:: Action item ::
In the entries below, how many lines contain the string "Pmma"? Respond with the number only.

━━━━━━━━━━━━━━━━━━━━

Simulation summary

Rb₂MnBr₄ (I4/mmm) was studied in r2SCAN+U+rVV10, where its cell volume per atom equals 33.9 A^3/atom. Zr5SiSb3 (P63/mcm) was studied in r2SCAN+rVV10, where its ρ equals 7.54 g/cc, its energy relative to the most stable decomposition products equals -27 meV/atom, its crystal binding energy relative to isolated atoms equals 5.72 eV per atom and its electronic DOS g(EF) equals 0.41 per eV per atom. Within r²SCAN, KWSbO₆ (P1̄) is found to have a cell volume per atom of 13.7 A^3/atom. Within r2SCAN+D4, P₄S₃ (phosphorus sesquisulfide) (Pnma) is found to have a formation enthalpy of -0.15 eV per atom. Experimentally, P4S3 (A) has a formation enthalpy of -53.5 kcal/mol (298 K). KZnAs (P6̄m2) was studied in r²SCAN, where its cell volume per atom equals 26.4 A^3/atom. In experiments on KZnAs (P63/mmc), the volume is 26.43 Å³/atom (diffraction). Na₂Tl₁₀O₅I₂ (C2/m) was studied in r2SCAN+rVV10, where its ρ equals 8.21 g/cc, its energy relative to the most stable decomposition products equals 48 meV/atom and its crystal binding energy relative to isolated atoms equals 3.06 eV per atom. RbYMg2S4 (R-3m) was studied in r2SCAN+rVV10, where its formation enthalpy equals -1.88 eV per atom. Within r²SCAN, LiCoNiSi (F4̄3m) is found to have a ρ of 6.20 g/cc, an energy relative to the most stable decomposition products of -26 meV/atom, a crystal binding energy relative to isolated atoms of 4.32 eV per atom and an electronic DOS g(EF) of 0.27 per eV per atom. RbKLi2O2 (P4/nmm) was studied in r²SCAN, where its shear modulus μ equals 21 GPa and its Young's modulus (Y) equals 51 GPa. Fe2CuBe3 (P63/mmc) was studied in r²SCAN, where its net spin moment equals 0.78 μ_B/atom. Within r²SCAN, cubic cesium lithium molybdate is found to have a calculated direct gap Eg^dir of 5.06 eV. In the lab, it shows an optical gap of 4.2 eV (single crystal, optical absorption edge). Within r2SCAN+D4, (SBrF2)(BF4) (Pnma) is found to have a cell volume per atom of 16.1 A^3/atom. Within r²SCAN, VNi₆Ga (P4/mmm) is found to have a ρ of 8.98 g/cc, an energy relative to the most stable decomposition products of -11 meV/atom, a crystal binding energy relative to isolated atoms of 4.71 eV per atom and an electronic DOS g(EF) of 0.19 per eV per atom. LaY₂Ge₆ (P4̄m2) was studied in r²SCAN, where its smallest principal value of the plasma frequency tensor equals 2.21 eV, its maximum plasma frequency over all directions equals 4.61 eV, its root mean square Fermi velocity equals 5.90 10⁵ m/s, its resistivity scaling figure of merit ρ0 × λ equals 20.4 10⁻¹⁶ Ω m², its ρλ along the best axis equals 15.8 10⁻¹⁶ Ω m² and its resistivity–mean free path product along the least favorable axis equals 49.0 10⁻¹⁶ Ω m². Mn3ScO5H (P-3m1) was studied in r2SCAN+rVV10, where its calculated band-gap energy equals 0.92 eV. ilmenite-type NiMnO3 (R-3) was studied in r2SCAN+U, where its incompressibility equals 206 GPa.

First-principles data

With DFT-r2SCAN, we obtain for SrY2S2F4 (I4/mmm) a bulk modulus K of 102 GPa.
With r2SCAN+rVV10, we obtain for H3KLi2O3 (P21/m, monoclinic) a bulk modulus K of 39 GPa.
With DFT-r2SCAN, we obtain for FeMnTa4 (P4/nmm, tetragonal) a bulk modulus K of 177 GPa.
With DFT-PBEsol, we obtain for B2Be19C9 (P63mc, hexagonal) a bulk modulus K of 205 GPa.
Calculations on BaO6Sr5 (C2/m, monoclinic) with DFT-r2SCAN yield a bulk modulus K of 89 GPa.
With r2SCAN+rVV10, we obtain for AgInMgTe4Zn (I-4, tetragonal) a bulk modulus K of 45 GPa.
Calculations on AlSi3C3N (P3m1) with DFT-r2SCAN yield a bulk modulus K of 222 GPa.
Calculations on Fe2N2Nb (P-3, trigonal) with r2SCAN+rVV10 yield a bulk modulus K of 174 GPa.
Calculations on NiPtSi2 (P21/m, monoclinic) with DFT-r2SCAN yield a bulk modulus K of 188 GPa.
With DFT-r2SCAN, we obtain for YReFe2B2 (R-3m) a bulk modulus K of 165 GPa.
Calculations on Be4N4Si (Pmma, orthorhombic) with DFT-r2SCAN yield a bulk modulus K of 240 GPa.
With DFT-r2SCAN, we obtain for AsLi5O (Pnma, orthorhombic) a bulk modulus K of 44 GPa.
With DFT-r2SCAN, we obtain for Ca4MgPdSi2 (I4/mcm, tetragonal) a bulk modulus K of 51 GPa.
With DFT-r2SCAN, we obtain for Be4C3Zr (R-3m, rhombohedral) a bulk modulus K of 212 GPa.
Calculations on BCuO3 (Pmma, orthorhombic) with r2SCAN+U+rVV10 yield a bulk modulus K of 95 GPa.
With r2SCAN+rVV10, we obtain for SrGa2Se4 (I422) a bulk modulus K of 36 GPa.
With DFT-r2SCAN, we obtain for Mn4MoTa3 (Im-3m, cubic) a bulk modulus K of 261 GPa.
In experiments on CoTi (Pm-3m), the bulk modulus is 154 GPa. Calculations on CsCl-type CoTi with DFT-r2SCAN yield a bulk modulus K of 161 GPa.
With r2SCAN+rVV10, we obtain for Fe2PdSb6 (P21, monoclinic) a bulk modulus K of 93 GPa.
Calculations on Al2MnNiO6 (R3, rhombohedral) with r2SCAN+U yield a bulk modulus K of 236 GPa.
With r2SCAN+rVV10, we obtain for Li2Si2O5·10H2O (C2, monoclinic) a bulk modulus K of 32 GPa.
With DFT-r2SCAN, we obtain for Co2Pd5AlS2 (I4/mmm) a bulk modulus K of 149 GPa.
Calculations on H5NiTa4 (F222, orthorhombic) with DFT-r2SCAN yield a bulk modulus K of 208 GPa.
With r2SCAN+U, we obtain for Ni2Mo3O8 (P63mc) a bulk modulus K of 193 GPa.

━━━━━━━━━━━━━━━━━━━━

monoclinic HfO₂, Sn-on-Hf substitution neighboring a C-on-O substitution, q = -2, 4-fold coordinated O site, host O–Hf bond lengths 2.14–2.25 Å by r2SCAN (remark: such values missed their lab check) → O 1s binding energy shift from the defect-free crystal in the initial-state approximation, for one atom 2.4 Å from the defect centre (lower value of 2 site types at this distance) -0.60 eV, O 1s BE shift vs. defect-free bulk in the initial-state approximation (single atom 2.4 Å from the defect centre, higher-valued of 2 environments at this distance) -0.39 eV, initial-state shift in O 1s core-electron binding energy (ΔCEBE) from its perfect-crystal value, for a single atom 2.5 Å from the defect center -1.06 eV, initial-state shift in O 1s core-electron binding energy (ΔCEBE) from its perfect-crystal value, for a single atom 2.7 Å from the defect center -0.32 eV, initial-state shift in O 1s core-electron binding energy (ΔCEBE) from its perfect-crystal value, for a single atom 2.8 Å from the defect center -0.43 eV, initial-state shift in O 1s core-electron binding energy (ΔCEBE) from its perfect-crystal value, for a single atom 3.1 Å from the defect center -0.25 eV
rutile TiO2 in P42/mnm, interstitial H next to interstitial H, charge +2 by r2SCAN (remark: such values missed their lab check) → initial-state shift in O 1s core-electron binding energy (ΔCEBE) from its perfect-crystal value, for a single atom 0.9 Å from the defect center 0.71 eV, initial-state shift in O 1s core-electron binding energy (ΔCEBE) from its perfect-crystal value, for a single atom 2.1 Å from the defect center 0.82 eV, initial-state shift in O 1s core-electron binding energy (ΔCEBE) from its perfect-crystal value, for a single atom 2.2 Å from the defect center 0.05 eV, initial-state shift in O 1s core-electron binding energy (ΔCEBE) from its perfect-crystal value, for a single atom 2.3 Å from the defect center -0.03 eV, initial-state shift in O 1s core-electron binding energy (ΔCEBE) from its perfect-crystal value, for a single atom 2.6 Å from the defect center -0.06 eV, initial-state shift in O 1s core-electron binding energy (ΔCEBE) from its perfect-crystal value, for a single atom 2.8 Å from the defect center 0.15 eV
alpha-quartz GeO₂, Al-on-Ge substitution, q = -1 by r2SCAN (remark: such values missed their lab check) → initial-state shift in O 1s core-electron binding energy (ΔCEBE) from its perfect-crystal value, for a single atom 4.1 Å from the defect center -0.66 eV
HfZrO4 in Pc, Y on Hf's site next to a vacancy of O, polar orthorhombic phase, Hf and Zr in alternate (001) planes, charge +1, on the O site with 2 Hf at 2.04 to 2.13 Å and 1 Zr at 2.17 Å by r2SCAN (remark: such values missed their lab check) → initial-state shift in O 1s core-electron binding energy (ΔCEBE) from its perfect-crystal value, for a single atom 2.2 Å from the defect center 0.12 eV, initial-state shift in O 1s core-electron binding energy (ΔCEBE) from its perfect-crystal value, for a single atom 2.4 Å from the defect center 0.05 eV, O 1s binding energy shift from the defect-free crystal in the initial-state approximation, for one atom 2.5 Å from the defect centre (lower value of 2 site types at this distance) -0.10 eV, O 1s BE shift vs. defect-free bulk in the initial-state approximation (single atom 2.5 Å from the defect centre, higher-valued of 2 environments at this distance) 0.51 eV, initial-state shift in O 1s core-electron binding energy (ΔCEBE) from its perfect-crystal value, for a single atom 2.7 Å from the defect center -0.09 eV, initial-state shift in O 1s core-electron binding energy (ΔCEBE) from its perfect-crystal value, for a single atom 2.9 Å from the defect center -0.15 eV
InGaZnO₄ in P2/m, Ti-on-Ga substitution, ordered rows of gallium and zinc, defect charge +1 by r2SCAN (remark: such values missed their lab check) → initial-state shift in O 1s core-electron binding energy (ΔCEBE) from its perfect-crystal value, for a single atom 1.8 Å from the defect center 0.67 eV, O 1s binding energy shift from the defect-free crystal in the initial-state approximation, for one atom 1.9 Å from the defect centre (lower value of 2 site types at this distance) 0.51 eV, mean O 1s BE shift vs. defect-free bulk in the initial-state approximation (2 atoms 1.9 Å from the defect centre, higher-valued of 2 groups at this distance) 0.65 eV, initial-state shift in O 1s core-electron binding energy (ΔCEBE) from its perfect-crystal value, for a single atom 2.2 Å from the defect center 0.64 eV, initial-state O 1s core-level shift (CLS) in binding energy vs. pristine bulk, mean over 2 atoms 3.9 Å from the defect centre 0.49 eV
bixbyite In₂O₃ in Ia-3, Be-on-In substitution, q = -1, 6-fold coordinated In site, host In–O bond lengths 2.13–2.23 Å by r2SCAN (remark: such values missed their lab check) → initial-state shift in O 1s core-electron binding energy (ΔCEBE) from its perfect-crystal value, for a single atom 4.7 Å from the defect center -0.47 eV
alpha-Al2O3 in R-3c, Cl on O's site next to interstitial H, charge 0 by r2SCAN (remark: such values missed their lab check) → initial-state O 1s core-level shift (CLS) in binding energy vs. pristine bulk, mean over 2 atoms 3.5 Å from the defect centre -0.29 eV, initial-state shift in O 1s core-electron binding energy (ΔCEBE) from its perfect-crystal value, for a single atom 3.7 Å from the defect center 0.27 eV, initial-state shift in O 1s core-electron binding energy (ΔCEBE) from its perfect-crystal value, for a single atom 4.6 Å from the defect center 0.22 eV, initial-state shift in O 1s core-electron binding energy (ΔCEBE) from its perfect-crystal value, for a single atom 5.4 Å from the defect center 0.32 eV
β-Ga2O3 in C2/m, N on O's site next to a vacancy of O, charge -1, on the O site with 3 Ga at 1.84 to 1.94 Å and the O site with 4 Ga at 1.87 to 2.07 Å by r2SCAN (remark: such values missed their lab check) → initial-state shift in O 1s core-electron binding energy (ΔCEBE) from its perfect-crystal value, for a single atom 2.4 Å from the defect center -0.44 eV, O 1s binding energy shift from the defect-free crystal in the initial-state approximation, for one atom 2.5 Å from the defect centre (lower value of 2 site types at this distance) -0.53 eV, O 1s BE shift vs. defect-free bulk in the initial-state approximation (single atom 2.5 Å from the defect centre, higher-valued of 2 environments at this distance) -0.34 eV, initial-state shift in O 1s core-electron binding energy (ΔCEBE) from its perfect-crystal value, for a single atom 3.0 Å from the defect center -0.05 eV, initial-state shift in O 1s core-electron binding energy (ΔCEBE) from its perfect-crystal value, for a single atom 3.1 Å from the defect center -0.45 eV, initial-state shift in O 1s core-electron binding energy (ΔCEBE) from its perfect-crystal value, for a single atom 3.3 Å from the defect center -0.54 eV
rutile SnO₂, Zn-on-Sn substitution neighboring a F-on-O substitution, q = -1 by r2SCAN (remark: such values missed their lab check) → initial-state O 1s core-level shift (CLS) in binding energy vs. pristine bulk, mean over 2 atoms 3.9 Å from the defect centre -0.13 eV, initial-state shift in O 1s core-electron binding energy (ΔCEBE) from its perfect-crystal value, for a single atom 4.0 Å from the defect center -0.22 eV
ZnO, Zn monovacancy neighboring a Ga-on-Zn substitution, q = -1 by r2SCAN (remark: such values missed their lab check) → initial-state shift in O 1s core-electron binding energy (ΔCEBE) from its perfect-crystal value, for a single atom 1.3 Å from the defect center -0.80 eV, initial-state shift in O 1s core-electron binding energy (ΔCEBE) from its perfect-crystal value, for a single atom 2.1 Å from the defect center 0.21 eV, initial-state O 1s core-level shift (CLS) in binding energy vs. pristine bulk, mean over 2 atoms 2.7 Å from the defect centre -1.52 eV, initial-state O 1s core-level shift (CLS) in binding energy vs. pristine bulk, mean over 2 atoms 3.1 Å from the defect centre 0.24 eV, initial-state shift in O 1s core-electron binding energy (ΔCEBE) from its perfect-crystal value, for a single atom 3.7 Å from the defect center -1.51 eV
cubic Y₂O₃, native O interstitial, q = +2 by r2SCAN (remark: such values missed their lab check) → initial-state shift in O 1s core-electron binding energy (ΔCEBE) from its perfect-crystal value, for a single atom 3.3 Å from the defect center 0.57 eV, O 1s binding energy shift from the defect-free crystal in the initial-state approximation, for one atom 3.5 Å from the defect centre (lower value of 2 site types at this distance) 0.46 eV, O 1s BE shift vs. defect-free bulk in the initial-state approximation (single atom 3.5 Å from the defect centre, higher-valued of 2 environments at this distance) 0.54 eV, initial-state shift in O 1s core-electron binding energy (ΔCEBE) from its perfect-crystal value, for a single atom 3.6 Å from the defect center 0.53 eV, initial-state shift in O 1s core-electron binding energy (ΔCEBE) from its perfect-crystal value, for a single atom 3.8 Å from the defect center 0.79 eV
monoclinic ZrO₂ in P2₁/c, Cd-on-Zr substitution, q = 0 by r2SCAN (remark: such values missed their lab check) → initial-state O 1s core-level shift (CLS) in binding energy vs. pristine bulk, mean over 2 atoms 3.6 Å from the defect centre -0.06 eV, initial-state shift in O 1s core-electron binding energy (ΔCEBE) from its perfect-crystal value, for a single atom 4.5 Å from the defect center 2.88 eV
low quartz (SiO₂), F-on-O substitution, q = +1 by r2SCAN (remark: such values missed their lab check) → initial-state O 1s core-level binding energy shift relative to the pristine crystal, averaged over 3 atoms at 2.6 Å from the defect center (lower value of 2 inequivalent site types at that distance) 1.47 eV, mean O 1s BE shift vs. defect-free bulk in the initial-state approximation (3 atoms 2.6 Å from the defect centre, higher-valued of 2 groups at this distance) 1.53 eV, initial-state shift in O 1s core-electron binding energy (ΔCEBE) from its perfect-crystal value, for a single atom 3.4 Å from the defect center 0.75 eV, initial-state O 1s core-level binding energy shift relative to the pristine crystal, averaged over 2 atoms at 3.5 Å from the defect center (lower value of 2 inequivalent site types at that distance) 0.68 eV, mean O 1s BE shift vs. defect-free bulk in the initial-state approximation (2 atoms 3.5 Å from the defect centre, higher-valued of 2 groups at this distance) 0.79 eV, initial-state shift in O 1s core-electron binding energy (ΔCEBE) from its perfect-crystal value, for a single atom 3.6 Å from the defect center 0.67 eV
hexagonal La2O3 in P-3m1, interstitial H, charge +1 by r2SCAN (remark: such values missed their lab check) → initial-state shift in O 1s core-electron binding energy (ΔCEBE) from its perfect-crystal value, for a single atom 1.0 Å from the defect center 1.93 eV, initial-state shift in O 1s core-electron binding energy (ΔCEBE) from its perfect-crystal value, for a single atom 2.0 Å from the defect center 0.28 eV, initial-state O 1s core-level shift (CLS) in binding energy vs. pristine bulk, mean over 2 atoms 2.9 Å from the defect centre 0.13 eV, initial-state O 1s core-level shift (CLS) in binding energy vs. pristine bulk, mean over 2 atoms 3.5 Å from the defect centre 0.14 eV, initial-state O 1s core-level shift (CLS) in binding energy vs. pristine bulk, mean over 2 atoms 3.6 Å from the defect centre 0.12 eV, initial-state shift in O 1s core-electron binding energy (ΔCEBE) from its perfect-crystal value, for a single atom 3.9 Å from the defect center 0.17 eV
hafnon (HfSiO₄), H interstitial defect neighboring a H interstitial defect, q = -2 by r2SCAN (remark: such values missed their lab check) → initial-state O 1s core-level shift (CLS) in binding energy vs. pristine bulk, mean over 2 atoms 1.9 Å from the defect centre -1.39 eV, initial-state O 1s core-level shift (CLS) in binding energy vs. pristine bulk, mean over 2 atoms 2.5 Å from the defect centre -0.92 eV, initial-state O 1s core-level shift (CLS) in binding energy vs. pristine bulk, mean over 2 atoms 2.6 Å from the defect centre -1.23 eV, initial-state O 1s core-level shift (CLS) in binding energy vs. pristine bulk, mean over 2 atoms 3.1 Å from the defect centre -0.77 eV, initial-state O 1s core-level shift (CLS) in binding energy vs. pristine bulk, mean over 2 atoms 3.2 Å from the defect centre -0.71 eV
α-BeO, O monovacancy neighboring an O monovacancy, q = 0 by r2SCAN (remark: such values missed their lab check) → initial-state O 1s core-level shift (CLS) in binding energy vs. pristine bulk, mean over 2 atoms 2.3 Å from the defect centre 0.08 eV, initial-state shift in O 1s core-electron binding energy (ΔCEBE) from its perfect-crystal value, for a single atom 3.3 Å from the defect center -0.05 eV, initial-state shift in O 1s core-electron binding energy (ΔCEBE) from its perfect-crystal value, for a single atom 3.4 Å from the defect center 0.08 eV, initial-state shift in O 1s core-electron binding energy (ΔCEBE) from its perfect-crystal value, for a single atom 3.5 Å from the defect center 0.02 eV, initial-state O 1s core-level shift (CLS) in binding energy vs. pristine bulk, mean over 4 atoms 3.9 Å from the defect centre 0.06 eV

━━━━━━━━━━━━━━━━━━━━

:: Response area ::
2